See also: State Fair.
The Agricultural Society of North Carolina was organized in December 1818 in Raleigh with Governor John Branch as ex officio president and Joseph Gales Sr., publisher of the Raleigh Register, as secretary. This initial organization survived only a few years. A second organization, the North Carolina Agricultural Society, was established in Raleigh on 8 Oct. 1852 and survived until the late 1920s. This second society created and sponsored the first North Carolina State Fair in October 1853. The state fair was the Agricultural Society's principal agency for the promotion of both scientific agriculture and industry. The success of the organization resulted in large part because some of the state's more enlightened planters and farmers were members. These included Thomas Ruffin Sr., a lawyer, judge, former chief justice of the North Carolina Supreme Court, and prominent Alamance County planter; John S. Dancy of Panola Plantation in Edgecombe County; and Kenneth Raynor, a Hertford County planter and prominent Whig politician.
In addition, the North Carolina Agricultural Society issued publications-including its official but short-lived Farmer's Journal (1852-54), edited by John F. Tompkins-to encourage farmers to adopt improved cultivation practices such as fertilizing, crop rotation, deep plowing, and contour plowing.

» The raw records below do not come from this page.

Computed values

r²SCAN+D3(BJ) run on SrRh₂SiAs in I4mm finished: E_form = -0.97 eV atom⁻¹
GGA-PBEsol run on LiTaO₃ in Cmcm, Sn on the Ta site, substitution level 1/6 finished: lattice parameter a = 6.566 Å, length of lattice vector b = 7.540 Å, unit-cell edge length c = 5.686 Å, mean dopant-site bond length (CN = 5) = 2.035 Å, volumetric strain based on volume per atom = 0.721 %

Calculated properties

Crystal; Space group; System; Method; Remark; Result; experimental value
MoReSn2Se8; P3m1; -; rev-vdW-DF2; -; formation enthalpy -0.17 eV per atom; -
WTi3C4; R-3m; -1% biaxial strain in the (0001) plane; DFT (PBEsol); -; "electronic DOS in a window of about ±0.2 eV centered on the Fermi energy 0.265 states/eV per atom; strain energy Es 3.904 meV per atom; average in-plane stress (σxx + σyy)/2 (tensile > 0) -6.357 GPa"; -
VSe2; -; free-standing 2D crystal, biaxial in-plane strain ε = +0.5%; HSE06 hybrid DFT; not the ground state; computed electronic band gap 0.00 eV; -
Ti2GaAl; Pmmm; -; DFT (PBE); -; longest Ga–X distance (X = first-shell neighbor) 2.833 Å; -
ZrSiC2; #186; -; DFT (PBEsol); -; mh* (harmonic average over directions) 0.730 m0; -
CaCd2P2; P-3m1; -1.6% uniaxial strain along [11-20]; DFT (PBEsol); -; "lattice parameter a 4.250 Å; length of lattice vector c 6.959 Å; ρ_calc 5.039 g/cm3; average nearest-neighbor distance ⟨dNN⟩ 2.657 Å; minimum first-shell distance around Cd 2.587 Å; longest Cd–X distance (X = first-shell neighbor) 3.104 Å"; "unstrained CaCd2P2 (CaAl2Si2 type, P-3m1): density 4.87 g/cm³ (X-ray density, X-ray diffraction); unstrained CaCd2P2 (P-3m1): a = 4.277, c = 7.031 Å (diffraction)"
InGa3N4; #115; -; DFT (PBEsol); -; "elastic tensor component C33 244.8 GPa; elastic tensor component C44 121.3 GPa; Voigt-Reuss-Hill Poisson ratio ν_VRH 0.283; Vickers hardness predicted by an empirical model 13.22 GPa; aggregate compressional wave velocity VP 6.715 km/s; isotropic aggregate VS 3.697 km/s"; -
In2GaN3; P3m1; -4.5% biaxial strain in the (0001) plane; DFT (PBEsol); -; "strain energy Es 53.91 meV per atom; average in-plane stress (σxx + σyy)/2 (tensile > 0) -14.28 GPa"; -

| crystal | space group | case | theory | remark | result |
|---|---|---|---|---|---|
| Ta$_{3}$Nb$_{3}$CP$_{5}$ | R32, rhombohedral | - | DFT-PBE | doubtful: the cell and its end members may not have kept one structure | mixing enthalpy with respect to P$\bar{6}$m2 TaNbC$_{2}$ and P$\bar{6}$m2 TaNbP$_{2}$ 48.10 meV per atom |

The society also deserves considerable credit for the University of North Carolina's establishment in 1854 of a chair of applied chemistry to deal with agricultural matters and, soon afterward, the creation of an experimental farm south of what is now South Building.
With the appointment of the first State Fair Board by Governor Angus McLean in 1925, the North Carolina Agricultural Society gave up sponsorship of and financial responsibility for the fair, and before the end of the decade the society had disbanded.